Saturday, February 6, 2010

Steve McQueen's Hunger


Like most of artist Steve McQueen's work, Hunger is absolutely beautiful. It's also deeply disturbing, in a visceral sense that I haven't experienced since Precious. That's probably at least partly because Hunger is based on the true story of a "blanket" and "no wash" strike that lead to a hunger strike of IRA prisoners held in Maze Prison in Northern Ireland in 1981. The stillness of this film echos the monotony, the disturbing silence that must have existed there. It's, well, imprisonment. The film is full of shit, spread all over the walls of each cell as part of the prisoner's protest to being denied political prisoner status by the British government. This image is so strong you can absolutely smell it and it's overwhelming. We watch an orderly pour bleach onto pools of piss that prisoners have poured out their doors into the hall, and we watch him sweep the liquid all the way down the hall toward the camera, methodically, as if to hypnotize the viewer, the pools reflective and somehow beautiful. I love it when experimental filmmakers and video artists make narrative features, because then we get this beauty, this stillness, this pause. And the film is indeed slow, but this is called for. It takes time to fully contemplate what is happening and to digest the horrific violence the prisoners endure (historical echos of Abu Ghraib and Guantanamo).

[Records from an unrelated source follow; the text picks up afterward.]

compound	space group	case	method	remark	result
LaSb (100)/GaP (110), lattice match 2	-	-	ML-r2SCAN+rVV10	this method failed a lab check	interface separation energy 0.62 J/m²
film of NbB₂ on 3C-SiC (001)	-	-	ML-r2SCAN with HSE06 band edges	this method failed a lab check	electron Schottky barrier 0.50 eV
In3GaO6	Ia-3	interstitial H	an ML model of the study of a defect (r2SCAN, against HSE06's band edges)	further charges may be stable	mid-gap defect formation energy in the most favourable chemical-potential limit -0.36 eV
amorphous Si81Ge19 oxide	-	-	ML-DFT-r2SCAN	a learned potential made the glass	static k value 4.09
actinium bromide(041) slab	Cmcm	-	ML-r2SCAN+rVV10	-	surface energy σ 0.24 J/m²
Ho₃N₂Se	P3̄m1	-	ML-DFT-r2SCAN	4f levels left out	predicted band gap 0.00 eV
Hf2TlN	Cmcm	(010) surface	ML-RPBE	-	O adsorption energy (RPBE) -0.71 eV
NdN (100) contacted by Na (111)	-	-	ML-r2SCAN+rVV10 with HSE06 band edges	this method failed a lab check; 4f levels left out	electron Schottky barrier -0.50 eV
La2Pt2Ag3	C2/m	-	ML-DFT-r2SCAN	-	predicted band gap 0.00 eV
TiBa₄Ge₄O₁₂(011) slab	C2/c	from the bulk band edges	ML-DFT-HSE06	-	IP 4.83 eV
amorphous Al50Te45Ta5 oxide	-	-	ML-r2SCAN with HSE06's shift	a learned potential made the glass; this method failed a lab check	predicted E_Tauc 3.99 eV
Al₀.₈₁₂₅Ga₀.₁₈₇₅As₀.₁₂₅Sb₀.₈₇₅/Hg₀.₆₂₅Cd₀.₁₈₇₅Mg₀.₁₈₇₅S₀.₈₇₅Se₀.₁₂₅ heterojunction on AlAs₀.₈₁₂₅Sb₀.₁₈₇₅(001)	-	-	ML-HSE06+SOC	this method failed a lab check	band offset CBM(Hg₀.₆₂₅Cd₀.₁₈₇₅Mg₀.₁₈₇₅S₀.₈₇₅Se₀.₁₂₅) − CBM(Al₀.₈₁₂₅Ga₀.₁₈₇₅As₀.₁₂₅Sb₀.₈₇₅) -1.14 eV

The sound design is amazing- sparse and quiet, so that there is an overlying tension and we can hear every little thing. The confined, entrapped, seclusion of the prisoners is contrasted with extreme low angle shots of a prison guard in the outside world with the sky behind him, no limits. In the same sense we see birds crossing through prisoners' dreams and at the end of the film flashbacks to outside times, forests and trees, causing my friend who'd gone to the bathroom to exclaim, "is this the same movie?"